WHAT IS REQUIRED - Throughout the records below, find each line holding "from" and copy it.
^^^^
DFT results

| crystal | symmetry | system | theory | bulk modulus B$_0$ [GPa] | experiment |
|---|---|---|---|---|---|
| Al$_7$PAs$_2$Sb$_4$ | R3m | - | PET-OMAD-S (machine-learned potential) | 58 | - |
| SrLi$_2$Ni | Cmcm | lattice fixed to that of SrLi$_2$Pd | DFT-r2SCAN | 21 | - |
| cadmium germanium diarsenide (CdGeAs$_2$) | Amm2 | - | PET-OMAD-S (machine-learned potential) | 54 | CdGeAs2 (I-42d): bulk modulus = 69.9 GPa (from the measured elastic constants of Hailing et al. 1982) |
| Ta$_5$WV$_4$ | P4/mmm | - | DFT-r2SCAN | 206 | - |
| Zr$_2$Ti$_2$B$_3$ | C2/m | - | PET-OMat-S (machine-learned potential) | 118 | - |
| Li$_2$Ba$_2$AsBi | Ama2 | - | PET-OMAD-S (machine-learned potential) | 31 | - |
| Pu$_3$Ga | P4mm | - | DFT-PBEsol | 92 | - |
| CuCoSnTe$_4$ | Imma | - | DFT-r2SCAN | 61 | - |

DFT results

1. theta-CuGa2: r2SCAN meta-GGA formation energy -0.08 eV/atom
2. WMoSe4 (space group Pmma): r²SCAN+D4 formation energy -0.69 eV/atom
3. Rb3InP2 (space group R-3m): r²SCAN+rVV10 formation energy -0.41 eV/atom
4. Ba1 O6 Ra1 Sn2 (space group P-6m2): r2SCAN meta-GGA formation energy -2.40 eV/atom
5. Cd1 Tb2 Tl3 (space group Cmmm): DFT (PBEsol) formation energy -0.35 eV/atom
6. CaNb2O3(PO4)2 (space group C2/c): r2SCAN meta-GGA formation energy -2.85 eV/atom
7. Br5 Ce1 Li1 (space group I-4): r²SCAN+rVV10 formation energy -1.70 eV/atom
8. Mg3In3N2 (space group P-3m1): r2SCAN meta-GGA formation energy -0.43 eV/atom
9. Cu2 Li1 O4 V1 (space group I-4): r2SCAN meta-GGA formation energy -1.75 eV/atom
10. B2 Mo1 Ti1 (space group Pmc2_1): DFT (PBE) formation energy -0.81 eV/atom
11. RbVMoO6 (space group P1): HSE06 hybrid DFT formation energy -2.16 eV/atom
12. Cl1 Cs1 F1 I1 (space group Cm): r2SCAN meta-GGA formation energy -1.64 eV/atom
13. Al1 Lu2 Tc1 (space group Fm-3m): r²SCAN+rVV10 formation energy -0.27 eV/atom
14. Ir1 P1 Si1 (space group Pmn2_1): vdW-DF3-opt2 formation energy -0.60 eV/atom
15. Zn3ONBr (space group P3m1): r²SCAN+rVV10 formation energy -0.63 eV/atom
16. NaAlGe2O6 clinopyroxene: r2SCAN meta-GGA formation energy -2.25 eV/atom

DFT-r2SCAN run on CaPtAu₂ (P4/mmm) finished: nearest neighbours (Ca–Au) = 2.95 Å, nearest neighbours (Pt–Au) = 2.95 Å
r²SCAN+rVV10 shifted to the HSE06 gap run on C₉H₁₁MnN₉O₂ (C2/c) finished: onset of direct absorption at 1 per μm = 2.96 eV, computed onset above band gap = 0.13 eV, onset of direct absorption at 10 per μm = 4.10 eV, direct absorption at 589 nm = 0.00 per μm, efficiency of an ideal solar cell 0.5 μm thick by direct absorption = 3.5 %
DFT-r2SCAN run on TaPdCu (P-6m2) finished: resistivity times mean free path along worst axis = 9.11 ×10⁻¹⁶ Ω m²
DFT-r2SCAN run on Y₄N₃S (R-3m) finished: field gradient Vzz (S) = 2.35 ×10²¹ V/m², field gradient's asymmetry (S) = 0.00, quadrupole coupling size (S) = 3.94 MHz, highest NQR line (S) = 1.97 MHz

When Mg2AlNbO6 (Pna21) is calculated with G0W0 from r2SCAN, before the exciton, the computed band gap by G0W0, before the exciton is 6.48 eV.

| Formula | Space group | System | Functional | Result |
|---|---|---|---|---|
| Pd5B2 | C2/c | (110) surface, ending in half a plane of Pd over PdB | r2SCAN | outward relaxation of surface Pd atoms relative to the slab center -0.14 Å |
| Bi2OS2 | C2/m | (40-1) surface, ending in half a plane of Bi over S (out of OS), O (out of OS), half a plane of Bi and S | r2SCAN+rVV10 | outward relaxation of surface Bi atoms relative to the slab center -0.34 Å |
| (100)-oriented TiWCu surface | No. 129 | top layer half a plane of TiWCu, then TiWCu | r2SCAN | outward relaxation of surface Ti atoms relative to the slab center -0.12 Å; outward relaxation of surface W atoms relative to the slab center -0.17 Å; outward relaxation of surface Cu atoms relative to the slab center -0.11 Å |
| ZnAlAsSe | R3m | (11-20) surface, ending in ZnAlAsSe over ZnAlAsSe | r2SCAN | outward relaxation of surface Zn atoms relative to the slab center -0.47 Å; outward relaxation of surface Al atoms relative to the slab center -0.50 Å; outward relaxation of surface As atoms relative to the slab center 0.25 Å; outward relaxation of surface Se atoms relative to the slab center 0.11 Å |
| (0001)-oriented CaZn₂N₂ surface | No. 164 | top layer Zn, then N | r2SCAN | outward relaxation of surface Zn atoms relative to the slab center -0.06 Å |
| (110)-oriented spinel zinc aluminum selenide surface | - | top layer half a plane of Se, then half a plane of Al, half a plane of Se and ZnAlSe₂ | r2SCAN | outward relaxation of surface Se atoms relative to the slab center 0.22 Å |
| (100)-oriented Ba₂SrAs₄ surface | No. 43 | top layer As, then As and Ba₂Sr | r2SCAN+rVV10 | outward relaxation of surface As atoms relative to the slab center -2.19 Å |
| (001)-oriented Na₃GaB₄O₉ surface | No. 11 | top layer GaO, then 2 O | r2SCAN | outward relaxation of surface Ga atoms relative to the slab center -0.68 Å; outward relaxation of surface O atoms relative to the slab center -0.30 Å |
| (111̄)-oriented HfGe₂O₆ surface | No. 15 | top layer O, then Ge | r2SCAN | outward relaxation of surface O atoms relative to the slab center -0.12 Å |
| (0001)-oriented CaBi₂O₆ surface | No. 162 | top layer half a plane of Ca, then 3 O | r2SCAN | outward relaxation of surface Ca atoms relative to the slab center -0.59 Å |
| (0001)-oriented YHg₂ surface | No. 191 | top layer half a plane of Hg, then Y | r2SCAN | outward relaxation of surface Hg atoms relative to the slab center -0.32 Å |
| (010)-oriented HfMoO₄ surface | No. 12 | top layer O, then HfMoO₂ | r2SCAN+U | outward relaxation of surface O atoms relative to the slab center 0.00 Å |
| (110)-oriented alpha-zinc orthovanadate surface | - | top layer O, then half a plane of O and ZnVO | r2SCAN | outward relaxation of surface O atoms relative to the slab center 0.17 Å |
| Lu2CoAl3 | P63/mmc | (10-10) surface, ending in Lu2Al over 2 Al | r2SCAN | outward relaxation of surface Al atoms relative to the slab center 0.11 Å; outward relaxation of surface Lu atoms relative to the slab center -0.01 Å |
| (001)-oriented Cu₂ZnSiTe₂Se₂ surface | No. 5 | top layer half a plane of Zn, then Te | r2SCAN | outward relaxation of surface Zn atoms relative to the slab center -1.75 Å |
| Pd2Al | Pnma | (001) surface, ending in Pd over Al | r2SCAN | outward relaxation of surface Pd atoms relative to the slab center -0.13 Å |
^^^^
SOLUTION TO THE PROBLEM -
| cadmium germanium diarsenide (CdGeAs$_2$) | Amm2 | - | PET-OMAD-S (machine-learned potential) | 54 | CdGeAs2 (I-42d): bulk modulus = 69.9 GPa (from the measured elastic constants of Hailing et al. 1982) |
When Mg2AlNbO6 (Pna21) is calculated with G0W0 from r2SCAN, before the exciton, the computed band gap by G0W0, before the exciton is 6.48 eV.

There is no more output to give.